The problem is, that these things can take a \emph{really} long time.
This is why today frontend builds usually take a lot longer than building anything
not involving JavaScript (such as C++, C\# or any other compiled programming language).
This mess presents it's own challenges for the Tutorial Framework as well.
Since hundreds of megabytes of dependencies have no place inside Docker containers%
\footnote{Otherwise it may take tens of seconds just to send the build context to
the Docker daemon, which means waiting even before the build began},
by default the framework will only place the results of a frontend production build
of \code{solvable/frontend} into the image layers.
This slows down the build time of TFW based challenges so much, that instead of like
30 seconds, they will often take 5 to 10 minutes.
\subsection{The Solution Offered by the Framework}
To circumvent this, it is possible to entirely exclude the Angular frontend from a TFW
build, using build time arguments%
\footnote{In practice this is done by supplying the option
\code{--build-arg NOFRONTEND=1} to Docker}.
But when doing so, developers would have to run the frondent locally with
the whole \code{node_modules} directory present.
The bootstrap script takes care of putting these dependencies there,
while the \code{tfw.sh} script is capable of starting a development server
to serve the frontend locally using \code{ng serve} besides starting
the Docker container without the frontend.
If this whole thing wasn't complicated enough, since Docker binds the port
the container is going to use, \code{tfw.sh} has to run this dev server on
an other port, then use the proxying features of Angular-CLI to forward requests
from this port to the runnign Docker container when requesting resources
other then the entrypoint to the Angular application.
This is the reason why the frontend is accessible through port \code{4200} (default
port for \code{ng serve}) when using \code{tfw.sh} to start a tutorial, but when running
a self-contained container built with the frontend included it is accessible on port \code{8888}
(the default port TFW uses).
While it also provides lots of other functionality, this is one of the reasons why
the \code{tfw.sh} script is a several hundreds of lines long bash script.

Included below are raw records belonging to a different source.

Relaxed structures from a DFT study of OH on N's site in free-standing monolayer h-BN

They can include metastable forms and reference structures, such as a clean host or a free molecule. Learned potentials proposed many of the starting structures, and made any amorphous part.

A slab (B81HN80O, charge -1, net moment 1 μB), relaxed in r2SCAN+rVV10:
163
Lattice="22.4948 0 0 -11.2474 19.4811 0 0 0 16" pbc="T T F"
N -6.218 16.575 6.632
B -4.975 17.302 6.631
N -4.967 18.741 6.631
N 5.002 1.419 6.713
N 7.501 1.432 6.694
N 9.999 1.439 6.719
B 6.236 2.145 6.73
B 8.742 2.158 6.719
B 11.244 2.164 6.748
B -6.25 10.825 6.748
N -6.245 12.266 6.718
N 13.743 12.28 6.75
B -7.496 12.995 6.719
B -4.988 12.979 6.713
N -7.489 14.433 6.694
N -4.98 14.417 6.676
N -2.48 14.416 6.732
B -6.231 15.142 6.663
B -3.73 15.139 6.683
B -8.739 15.172 6.731
N -8.728 16.604 6.715
N -3.723 16.579 6.653
N -1.229 16.584 6.733
B -7.469 17.302 6.658
B -2.479 17.305 6.683
N -7.444 18.728 6.65
N -2.479 18.749 6.676
B -8.689 19.446 6.729
B -6.221 19.462 6.657
B -3.732 19.47 6.662
B -1.238 19.475 6.714
B 12.508 -0.001 6.793
N 2.505 1.384 6.793
N 12.495 1.444 6.779
B 3.719 2.117 6.793
B 13.742 2.168 6.821
N 6.226 3.59 6.792
N 8.733 3.603 6.75
N 11.235 3.609 6.753
N 13.733 3.613 6.807
B 7.472 4.315 6.791
B 9.98 4.328 6.759
B 12.483 4.333 6.775
N 7.476 5.763 6.834
N 9.98 5.774 6.78
N 12.48 5.779 6.773
N 14.979 5.782 6.829
B 8.725 6.491 6.819
B 11.229 6.5 6.778
B 13.731 6.502 6.788
N 8.732 7.938 6.847
N 11.232 7.946 6.788
N 13.732 7.947 6.772
N 16.234 7.944 6.807
B 9.981 8.668 6.825
B 12.483 8.671 6.777
B 14.985 8.667 6.774
B 17.49 8.658 6.82
N -5.001 10.1 6.778
N -2.496 10.088 6.847
N 9.988 10.115 6.846
N 12.486 10.116 6.779
N 14.989 10.11 6.752
B -3.744 10.813 6.791
B 11.238 10.844 6.818
B 13.739 10.838 6.758
N -3.738 12.255 6.752
N -1.238 12.251 6.83
N 11.244 12.29 6.832
B -2.486 12.974 6.77
B 12.495 13.017 6.79
N 0.017 14.42 6.824
N 12.5 14.459 6.792
B -1.232 15.141 6.762
N 1.267 16.59 6.831
B 0.017 17.31 6.771
B -9.974 17.367 6.795
N -9.946 18.786 6.796
N 0.014 18.754 6.753
N 2.511 18.761 6.849
B 15.009 0.006 6.902
N 14.99 1.45 6.883
N 3.708 3.562 6.887
N 16.224 3.62 6.95
B 4.952 4.29 6.866
B 14.981 4.337 6.858
N 4.969 5.74 6.92
N 17.474 5.783 6.948
B 6.217 6.472 6.893
B 16.231 6.501 6.858
N -3.758 7.936 6.88
N 6.231 7.922 6.924
B -2.5 8.642 6.898
B 7.48 8.656 6.898
N 0.003 10.081 6.924
N 7.492 10.105 6.923
B -1.243 10.806 6.868
B 1.253 10.804 6.938
B 8.741 10.84 6.897
N 1.26 12.253 6.912
N 8.751 12.289 6.922
B 0.012 12.975 6.856
B 2.509 12.981 6.933
B 10 13.026 6.891
N 2.515 14.427 6.913
N 10.01 14.473 6.917
B 1.266 15.146 6.857
B 3.766 15.158 6.94
B 11.257 15.213 6.863
N 3.767 16.601 6.928
N 11.265 16.655 6.882
B 2.516 17.318 6.87
B 0.177 0.265 6.951
B 1.108 1.871 6.951
B 16.236 2.175 6.962
B 2.406 4.205 6.996
B 17.472 4.341 7.041
N 2.453 5.69 7.02
B 1.222 6.437 7.035
B 3.703 6.432 6.976
B -1.259 6.464 7.048
B 18.732 6.493 6.959
N -1.255 7.915 6.967
N 1.237 7.898 6.996
N 3.727 7.895 6.985
B -0.004 8.63 6.964
B 2.484 8.624 6.987
B 4.976 8.633 6.963
N 2.498 10.079 6.973
N 4.993 10.088 6.974
B 3.746 10.81 6.974
B 6.243 10.826 6.959
N 3.758 12.26 6.968
N 6.257 12.277 6.974
B 5.008 12.995 6.975
B 7.509 13.02 6.963
N 5.017 14.442 6.975
N 7.523 14.47 6.986
B 6.27 15.182 6.99
B 8.778 15.224 6.975
N 6.275 16.625 7.003
N 8.796 16.678 7.019
B 5.02 17.332 6.971
B 7.533 17.369 7.043
B 10.057 17.463 6.991
N 5.013 18.773 6.975
B 17.516 0.02 7.06
N 17.477 1.462 7.064
N 1.149 3.443 7.086
N -0.025 5.72 7.099
N -2.524 5.773 7.058
N 7.53 18.806 7.116
N 10.089 18.932 7.074
N 18.701 3.632 7.231
B -0.039 4.253 7.237
B 20.043 0.071 7.256
B 18.711 2.184 7.264
B 19.962 4.341 7.256
N 19.927 1.484 7.52
N -1.313 3.633 7.504
B 21.013 2.289 8.043
O -0.886 1.877 9.205
H -0.067 2.355 9.369

A slab (B81HN80O, charge -1, net moment 1 μB), relaxed in r2SCAN+rVV10:
163
Lattice="22.4948 0 0 -11.2474 19.4811 0 0 0 16" pbc="T T F"
B 7.497 0.002 7.037
B 9.997 0 7.014
B 12.497 0 7.007
B 14.995 0 7.007
B 17.492 -0.001 7.015
N 7.498 1.444 7.044
N 9.998 1.443 7.017
N 12.498 1.443 7.009
N 14.997 1.443 7.012
N 17.497 1.441 7.027
B 8.748 2.165 7.033
B 11.248 2.165 7.016
B 13.747 2.165 7.014
B 16.245 2.164 7.026
N 8.749 3.608 7.038
N 11.249 3.608 7.019
N 13.749 3.608 7.019
N 16.25 3.606 7.035
B 9.999 4.33 7.029
B 12.499 4.33 7.022
B 14.999 4.329 7.029
N 10 5.773 7.03
N 12.5 5.773 7.024
N 15 5.771 7.032
B 8.75 6.494 7.039
B 11.25 6.494 7.028
B 13.75 6.494 7.029
B 16.25 6.492 7.044
N -3.745 7.93 7.05
N 3.75 7.936 7.046
N 6.25 7.937 7.039
N 8.75 7.938 7.031
N 11.25 7.938 7.027
N 13.75 7.937 7.03
N 16.25 7.935 7.038
B -4.995 8.655 7.041
B -2.496 8.653 7.044
B 0.002 8.654 7.043
B 2.501 8.656 7.039
B 5 8.657 7.035
B 7.5 8.659 7.031
B 10 8.659 7.029
B 12.5 8.659 7.03
B 14.999 8.658 7.034
N -4.997 10.099 7.031
N -2.498 10.097 7.029
N 0 10.098 7.023
N 2.5 10.1 7.019
N 5 10.101 7.019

The implementation of making the frontend toggleable during Docker builds requires some
of the \code{ONBUILD} stuff we've discussed earlier:
\begin{lstlisting}[language=bash]
ONBUILD RUN test -z "${NOFRONTEND}" &&\
cd /data && yarn install --frozen-lockfile || :
ONBUILD RUN test -z "${NOFRONTEND}" &&\
cd /data && yarn build --no-progress || :
ONBUILD RUN test -z "${NOFRONTEND}" &&\
mv /data/dist ${TFW_FRONTEND_DIR} && rm -rf /data || :
\end{lstlisting}
Remember that \code{ONBUILD} commands run in the build context of the child image.
What these commands do is they check if the \code{NOFRONTEND} build argument
is present or not, and only deal with the frontend if this argument is not defined.
The \code{|| :} notation in bash basically means ``or true'', which is required
to avoid aborting the build due to the non-zero return code produced
by the \code{test} command if the build arg is defined.